29th Apr 2012, 11:22
I currently fly Cessna Grand Caravans for an Indonesia air carrier. Some of the work we do requires us to fly over mountainous terrain, where it is not always possible to glide to a safe landing site in the event of an engine failure. A question that has been up for discussion recently is the best course of action in the event of an engine fire, whilst flying over this kind of terrain.
The discussion is regarding how long the PT6 engine should be kept running in the event of an engine fire. It is a well known fact that the firewall in the C208B can protect the cockpit and cabin for up to 20 minutes at very high temperatures, however there are of course other factors to worry about.
So here is the question:
Roughly how long can the engine mounts support the weight/thrust of the engine during an engine fire, before the heat weakens them to the extent that they can no longer support this weight/thrust?
If the engine were to dislodge from the aircraft, it is obvious that the centre of gravity will move so far aft that the aircraft will enter an irrecoverable stall. So it is important that the engine is shutdown before we reach this point, regardless of the terrain below. The question is, how long do we have before we reach this critical point? Can you provide any case studies/evidence to support your claims?
Thanks in advance.
Genghis the Engineer
29th Apr 2012, 12:05
I can only speak in general terms, I don't know the specific design. But, I've overseen a few engine mount designs.
The engine mounts are primarily steel, which is pretty tolerant to fire - but there are rubber or synthetic anti vibration mounts that take out vibration. As they burn through, their ability to vibration damp will steadily degrade and the cockpit environment will get steadily less pleasant until the vibration is horrendous. But, even when they've gone completely, I'd expect the surrounding steel structure to take the thrust loads.
So, my instinctive belief (and that's probably all you'll get since I don't believe this is a certification requirement), is that you should keep the engine running until landing, but expect steadily worsening vibration, which will probably render most of the structure at the front end unfit for future flying, but should keep intact until landing.
Big Pistons Forever
29th Apr 2012, 20:08
The good news is an engine fire is the least likely engine emergency for a PT6 turbine. The only fires I am aware of were a result of massive internal damage which resulted in the engine unable to produce any thrust and in every case went out when the shutdown procedure was carried out and the prop feathered.
One of the traps of discussions on how to deal with emergencies, is too much emphasis is often placed on extremely rare failure modes, at the expense of really getting proficient at dealing with the most likely failure modes. Since ice induced flame outs are probably not a problem in Indonesia, the most likely fail modes involve the engine failing to get enough/any fuel. Those are the ones you IMHO ought to be talking about with your CP and trainers and other Captains.
29th Apr 2012, 21:08
Agree with big pistons.
I have seen engines which a couple of nozzle lines have come off the burning cans and have been pissing fuel into the hot section. We only picked it up after shut down when fuel leaked from the bottom of the engine and vapour could be seen coming out the top.
30th Apr 2012, 01:08
I Also agree with Big Pistons.
I would expect that you would be on fire in a Caravan before enough fire had occurred to jeopardize the engine mount. The engine certainly would have stopped creating trust long before then. Though none of us likes to have to glide a powerplane, the Caravan actually glides fairly nicely with the prop featherd.
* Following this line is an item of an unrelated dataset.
a cycle": [0, 0, 0.019, 0.033, 0.26, 1.2, 5.5], "Si in a cycle": [0, 0.016, 0.02, 0.049, 0.35, 1.6, 2.4], "Ir from the precursor alone, with no sink for its carbon": [0, 0, 0, 0, 0.1, 0.77, 4.5], "Ir from the precursor alone, if its residues can form solids, and its carbon graphite, with no barrier": [0, 0, 0, 0, 0.1, 0.75, 4.3], "still_changing_in_the_last_cycle": "125 to 250 °C", "C left in broken ligands by its first dose": [4.9, 6.3, 10, 9.5, 5.9, 2.5, 0.88], "at_275_°C_where_the_cycles_give_no_growth": {"left_on_each_nm2": {"H*": 5.3, "OH*": 4.8, "SiCl2*": 4.1, "Cl*": 0.14}, "most_limiting_step": "H2O* → H2O(g), in the dose and purge of H2. Its barrier on the bare face is 0.92 eV. Made ten times faster both ways, it raises the growth a few cycles later from 0.07 to 0.4, the most of 29 tried that pile up no residue. Over the last 20 of 200 more cycles the mean growth is 0.4 with that haste, and 0.069 without."}}, "optB88-vdW": {"outcomes": {"50 to 225 °C": "no growth of IrSi, with solid SiO2 favoured", "250 °C": "self-limited growth, off the film's composition, with solid SiO2 favoured", "275 °C": "self-limited growth, with solid SiO2 favoured", "300 to 325 °C": "self-limited growth, off the film's composition", "350 °C": "self-limited growth", "375 °C": "unlimited growth, with solid SiO2 favoured", "400 to 525 °C": "unlimited growth, off the film's composition, with solid SiO2 favoured", "550 to 650 °C": "unlimited growth, off the film's composition"}, "°C": [100, 150, 200, 250, 300, 350, 400], "Ir in a cycle": [0, 0.007, 0.014, 0.43, 1.7, 3.0, 6.6], "Si in a cycle": [0, 0.0075, 0.028, 0.27, 1.1, 2.4, 3.2], "Ir from the precursor alone, with no sink for its carbon": [0, 0, 0, 0, 0.025, 0.52, 4.7], "Ir from the precursor alone, if its residues can form solids, and its carbon graphite, with no barrier": [0, 0, 0, 0, 0.025, 0.52, 4.7], "still_changing_in_the_last_cycle": "125 to 200 °C", "C left in broken ligands by its first dose": [0.041, 1.9, 9.7, 6.3, 0, 0, 0], "at_225_°C_where_the_cycles_give_no_growth": {"left_on_each_nm2": {"OH*": 4.3, "SiCl2*": 3.8, "Cl*": 0.42, "CH3*": 0.38}, "most_limiting_step": "H2O* → H2O(g), in the dose and purge of H2. Its barrier on the bare face is 0.68 eV. Made ten times faster both ways, it raises the growth a few cycles later from 0.082 to 0.34, the most of 35 tried that pile up no residue. Over the last 20 of 200 more cycles the mean growth is 0.36 with that haste, and 0.082 without."}}, "RPBE": {"outcomes": {"50 to 650 °C": "no growth of IrSi"}, "°C": [100, 150, 200, 250, 300, 350, 400], "Ir in a cycle": [0, 0, 0, 0, 0, 0, 0], "Si in a cycle": [0, 0, 0, 0, 0.008, 0.018, 0.013], "Ir from the precursor alone, with no sink for its carbon": [0, 0, 0, 0, 0, 0, 0], "Ir from the precursor alone, if its residues can form solids, and its carbon graphite, with no barrier": [0, 0, 0, 0, 0, 0, 0], "still_changing_in_the_last_cycle": "300 to 425 °C", "C left in broken ligands by its first dose": [0, 0, 0, 0, 0, 0, 0], "at_400_°C_where_the_cycles_give_no_growth": {"left_on_each_nm2": {"Si*": 2.6}}}, "rev-vdW-DF2, if every adsorbate crowds every other": {"50 to 100 °C": "no growth of IrSi", "125 °C": "no growth of IrSi, with solid SiO2 favoured", "150 °C": "no growth of IrSi, with solid C favoured", "175 to 275 °C": "no growth of IrSi", "300 to 325 °C": "unlimited growth, off the film's composition, with solid C favoured", "350 °C": "unlimited growth, off the film's composition, with solid SiO2 favoured", "375 °C": "unlimited growth, off the film's composition, with solid C favoured", "400 to 425 °C": "unlimited growth, off the film's composition, with solid SiO2 favoured", "450 to 650 °C": "unlimited growth, off the film's composition"}, "rev-vdW-DF2, if a metal atom can join or leave the film with one halogen, as at a kink": {"50 to 200 °C": "no growth of IrSi, with solid SiO2 favoured", "225 to 275 °C": "unlimited growth, with solid C favoured", "300 to 375 °C": "unlimited growth, off the film's composition, with solid C favoured", "400 to 425 °C": "unlimited growth, off the film's composition, with solid SiO2 favoured", "450 to 650 °C": "unlimited growth, off the film's composition"}}, "one_simulated_cycle": {"about": "Cycle 40 of rev-vdW-DF2's simulation at 225 °C, on each nm². Only the largest amounts are given.", "doses": [{"dose": "Ir(acac)3", "gases_given_off_less_taken_up": {"CH3CHCH2(g)": 0.37, "CH2CO(g)": 0.31, "Ir(acac)3(g)": -0.18, "H2(g)": 0.08, "C2H4(g)": 0.023, "H2O(g)": 0.014, "CO2(g)": 0.0079}, "left_after_its_purge": {"OH*": 4.3, "SiCl2*": 3.5, "Cl*": 0.62, "SiCl*": 0.31, "CH3C(O)CHC(CH2)O*": 0.14, "CH2CO*": 0.099}, "change_in_solids": {"IrSi(s)": 0.61, "Ir4Si5(s)": -0.078, "Ir3Si4(s)": -0.032}}, {"dose": "SiHCl3", "gases_given_off_less_taken_up": {"SiHCl3(g)": -0.26, "CH2CO(g)": 0.11, "C2H4(g)": 0.076, "CH3CHCH2(g)": 0.067, "CO2(g)": 0.041, "SiCl2(g)": 0.037, "H2(g)": 0.013}, "left_after_its_purge": {"OH*": 4.4, "SiCl2*": 4.2, "CH3*": 0.074, "CH2CO*": 0.065, "H*": 0.057}, "change_in_solids": {"IrSi(s)": 0.86, "Ir4Si5(s)": -0.15, "Ir3Si4(s)": -0.063}}, {"dose": "H2", "gases_given_off_less_taken_up": {"H2(g)": -1.1, "HCl(g)": 0.69, "H2O(g)": 0.47, "CH3CHO(g)": 0.05, "CH3CHCH2(g)": 0.045, "C2H4(g)": 0.0086, "CH2CO(g)": 0.0058}, "left_after_its_purge": {"OH*": 3.9, "SiCl2*": 3.5, "H*": 0.86, "Cl*": 0.58, "SiCl*": 0.34, "CH3*": 0.074}, "change_in_solids": {"IrSi(s)": -1.4, "Ir4Si5(s)": 0.26, "Ir3Si4(s)": 0.11, "Ir3Si5(s)": 0.032}}]}, "simulated_window_up_to_400_°C": {"rev-vdW-DF2": "none", "r²SCAN+rVV10": "none", "optB88-vdW": "350 °C", "RPBE": "none", "agreement": "The functionals disagree on whether there is one.", "rev-vdW-DF2, if every adsorbate crowds every other": "none", "rev-vdW-DF2, if a metal atom can join or leave the film with one halogen, as at a kink": "none", "what the precursor's own deposition leaves of each window if its carbon can also become graphite with no barrier": {"optB88-vdW": "350 °C"}, "self-limited growth, without the window's other conditions": {"rev-vdW-DF2": "none", "r²SCAN+rVV10": "none", "optB88-vdW": "250 to 350 °C", "RPBE": "none"}}}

It is unlikely in the extreme that you would have a sustained fire after you had shut off the fuel. You'll be flying a whole plane to the ground (and feathered props really don't vibrate too much). As said, I would concentrate on all the other dangers which want to drag you back to earth prematurely...
30th Apr 2012, 01:51
Thanks for your input guys. I have emailed our training department with a summary of what you have said.
30th Apr 2012, 08:21
Your more likely to get a failure due to the operation of the seperator thing than an engine fire.
There doesn't seem to be a standard way of doing this amongst operators of PT6's. I havn't heard of a single in flight engine fire. But I have heard of numerous crashes due to SOP's or stepping outside the SOP's with the seperator. Long term ones where the engine gets shagged with FOD and also crashes after departure when its been changed and an engine failure has occured.